- _What needs to be done_
For this exercise, transcribe the records below without changing a word.

(Stored data)
● ● ● ● ●

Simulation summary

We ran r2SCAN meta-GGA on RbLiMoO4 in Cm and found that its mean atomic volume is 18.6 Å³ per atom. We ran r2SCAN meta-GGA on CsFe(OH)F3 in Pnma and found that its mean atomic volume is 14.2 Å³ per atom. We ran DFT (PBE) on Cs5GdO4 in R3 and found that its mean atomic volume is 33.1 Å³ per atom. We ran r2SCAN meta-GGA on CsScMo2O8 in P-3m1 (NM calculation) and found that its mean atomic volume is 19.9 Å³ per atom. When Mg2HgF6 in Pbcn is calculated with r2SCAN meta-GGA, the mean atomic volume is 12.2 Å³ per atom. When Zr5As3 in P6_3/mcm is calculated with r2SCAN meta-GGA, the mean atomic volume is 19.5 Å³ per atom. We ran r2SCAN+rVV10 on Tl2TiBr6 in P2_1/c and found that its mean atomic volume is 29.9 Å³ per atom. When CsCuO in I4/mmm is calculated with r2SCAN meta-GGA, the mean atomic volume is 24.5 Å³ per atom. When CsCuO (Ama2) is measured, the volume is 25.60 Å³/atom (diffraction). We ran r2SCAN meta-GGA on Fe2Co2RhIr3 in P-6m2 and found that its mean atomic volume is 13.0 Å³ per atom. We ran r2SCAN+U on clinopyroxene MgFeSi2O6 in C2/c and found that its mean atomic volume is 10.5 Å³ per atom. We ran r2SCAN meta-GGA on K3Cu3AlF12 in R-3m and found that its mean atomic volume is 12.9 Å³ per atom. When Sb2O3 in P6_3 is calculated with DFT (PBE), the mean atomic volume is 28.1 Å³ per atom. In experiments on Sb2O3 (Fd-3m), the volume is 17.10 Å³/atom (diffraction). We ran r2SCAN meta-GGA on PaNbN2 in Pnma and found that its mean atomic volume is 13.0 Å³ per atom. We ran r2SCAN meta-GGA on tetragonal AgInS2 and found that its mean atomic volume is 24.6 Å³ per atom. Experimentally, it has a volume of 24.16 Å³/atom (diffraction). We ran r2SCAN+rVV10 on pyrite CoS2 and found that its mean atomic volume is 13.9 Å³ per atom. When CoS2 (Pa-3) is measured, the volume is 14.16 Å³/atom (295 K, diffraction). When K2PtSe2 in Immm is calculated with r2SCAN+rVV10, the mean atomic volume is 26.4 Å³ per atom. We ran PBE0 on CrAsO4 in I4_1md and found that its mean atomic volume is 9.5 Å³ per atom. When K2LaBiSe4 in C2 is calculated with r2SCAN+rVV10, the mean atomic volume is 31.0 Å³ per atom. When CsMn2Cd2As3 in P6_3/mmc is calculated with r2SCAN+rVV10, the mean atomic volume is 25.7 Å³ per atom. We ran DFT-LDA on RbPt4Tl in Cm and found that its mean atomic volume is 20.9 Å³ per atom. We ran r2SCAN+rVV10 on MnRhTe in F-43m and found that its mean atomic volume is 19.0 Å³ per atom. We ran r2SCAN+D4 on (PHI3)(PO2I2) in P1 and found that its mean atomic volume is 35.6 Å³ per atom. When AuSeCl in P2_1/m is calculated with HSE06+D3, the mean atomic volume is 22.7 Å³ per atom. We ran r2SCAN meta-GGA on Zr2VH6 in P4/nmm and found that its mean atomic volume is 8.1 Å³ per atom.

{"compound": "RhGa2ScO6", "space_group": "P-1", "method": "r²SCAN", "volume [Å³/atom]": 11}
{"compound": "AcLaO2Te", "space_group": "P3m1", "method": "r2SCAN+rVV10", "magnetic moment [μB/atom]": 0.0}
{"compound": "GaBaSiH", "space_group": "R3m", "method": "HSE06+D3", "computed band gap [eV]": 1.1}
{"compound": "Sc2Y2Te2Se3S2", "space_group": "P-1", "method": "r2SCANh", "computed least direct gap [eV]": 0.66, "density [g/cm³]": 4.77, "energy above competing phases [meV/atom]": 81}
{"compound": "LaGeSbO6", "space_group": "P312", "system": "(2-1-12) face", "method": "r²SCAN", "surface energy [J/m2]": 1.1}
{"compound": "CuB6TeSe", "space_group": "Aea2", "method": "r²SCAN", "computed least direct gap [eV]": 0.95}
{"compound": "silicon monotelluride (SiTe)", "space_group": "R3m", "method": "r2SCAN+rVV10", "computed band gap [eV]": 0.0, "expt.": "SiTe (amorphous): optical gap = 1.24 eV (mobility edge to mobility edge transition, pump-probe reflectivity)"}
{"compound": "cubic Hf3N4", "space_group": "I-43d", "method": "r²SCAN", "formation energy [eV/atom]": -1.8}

● ● ● ● ●

- _Reply to the task_
Simulation summary

We ran r2SCAN meta-GGA on RbLiMoO4 in Cm and found that its mean atomic volume is 18.6 Å³ per atom. We ran r2SCAN meta-GGA on CsFe(OH)F3 in Pnma and found that its mean atomic volume is 14.2 Å³ per atom. We ran DFT (PBE) on Cs5GdO4 in R3 and found that its mean atomic volume is 33.1 Å³ per atom. We ran r2SCAN meta-GGA on CsScMo2O8 in P-3m1 (NM calculation) and found that its mean atomic volume is 19.9 Å³ per atom. When Mg2HgF6 in Pbcn is calculated with r2SCAN meta-GGA, the mean atomic volume is 12.2 Å³ per atom. When Zr5As3 in P6_3/mcm is calculated with r2SCAN meta-GGA, the mean atomic volume is 19.5 Å³ per atom. We ran r2SCAN+rVV10 on Tl2TiBr6 in P2_1/c and found that its mean atomic volume is 29.9 Å³ per atom. When CsCuO in I4/mmm is calculated with r2SCAN meta-GGA, the mean atomic volume is 24.5 Å³ per atom. When CsCuO (Ama2) is measured, the volume is 25.60 Å³/atom (diffraction). We ran r2SCAN meta-GGA on Fe2Co2RhIr3 in P-6m2 and found that its mean atomic volume is 13.0 Å³ per atom. We ran r2SCAN+U on clinopyroxene MgFeSi2O6 in C2/c and found that its mean atomic volume is 10.5 Å³ per atom. We ran r2SCAN meta-GGA on K3Cu3AlF12 in R-3m and found that its mean atomic volume is 12.9 Å³ per atom. When Sb2O3 in P6_3 is calculated with DFT (PBE), the mean atomic volume is 28.1 Å³ per atom. In experiments on Sb2O3 (Fd-3m), the volume is 17.10 Å³/atom (diffraction). We ran r2SCAN meta-GGA on PaNbN2 in Pnma and found that its mean atomic volume is 13.0 Å³ per atom. We ran r2SCAN meta-GGA on tetragonal AgInS2 and found that its mean atomic volume is 24.6 Å³ per atom. Experimentally, it has a volume of 24.16 Å³/atom (diffraction). We ran r2SCAN+rVV10 on pyrite CoS2 and found that its mean atomic volume is 13.9 Å³ per atom. When CoS2 (Pa-3) is measured, the volume is 14.16 Å³/atom (295 K, diffraction). When K2PtSe2 in Immm is calculated with r2SCAN+rVV10, the mean atomic volume is 26.4 Å³ per atom. We ran PBE0 on CrAsO4 in I4_1md and found that its mean atomic volume is 9.5 Å³ per atom. When K2LaBiSe4 in C2 is calculated with r2SCAN+rVV10, the mean atomic volume is 31.0 Å³ per atom. When CsMn2Cd2As3 in P6_3/mmc is calculated with r2SCAN+rVV10, the mean atomic volume is 25.7 Å³ per atom. We ran DFT-LDA on RbPt4Tl in Cm and found that its mean atomic volume is 20.9 Å³ per atom. We ran r2SCAN+rVV10 on MnRhTe in F-43m and found that its mean atomic volume is 19.0 Å³ per atom. We ran r2SCAN+D4 on (PHI3)(PO2I2) in P1 and found that its mean atomic volume is 35.6 Å³ per atom. When AuSeCl in P2_1/m is calculated with HSE06+D3, the mean atomic volume is 22.7 Å³ per atom. We ran r2SCAN meta-GGA on Zr2VH6 in P4/nmm and found that its mean atomic volume is 8.1 Å³ per atom.

{"compound": "RhGa2ScO6", "space_group": "P-1", "method": "r²SCAN", "volume [Å³/atom]": 11}
{"compound": "AcLaO2Te", "space_group": "P3m1", "method": "r2SCAN+rVV10", "magnetic moment [μB/atom]": 0.0}
{"compound": "GaBaSiH", "space_group": "R3m", "method": "HSE06+D3", "computed band gap [eV]": 1.1}
{"compound": "Sc2Y2Te2Se3S2", "space_group": "P-1", "method": "r2SCANh", "computed least direct gap [eV]": 0.66, "density [g/cm³]": 4.77, "energy above competing phases [meV/atom]": 81}
{"compound": "LaGeSbO6", "space_group": "P312", "system": "(2-1-12) face", "method": "r²SCAN", "surface energy [J/m2]": 1.1}
{"compound": "CuB6TeSe", "space_group": "Aea2", "method": "r²SCAN", "computed least direct gap [eV]": 0.95}
{"compound": "silicon monotelluride (SiTe)", "space_group": "R3m", "method": "r2SCAN+rVV10", "computed band gap [eV]": 0.0, "expt.": "SiTe (amorphous): optical gap = 1.24 eV (mobility edge to mobility edge transition, pump-probe reflectivity)"}
{"compound": "cubic Hf3N4", "space_group": "I-43d", "method": "r²SCAN", "formation energy [eV/atom]": -1.8}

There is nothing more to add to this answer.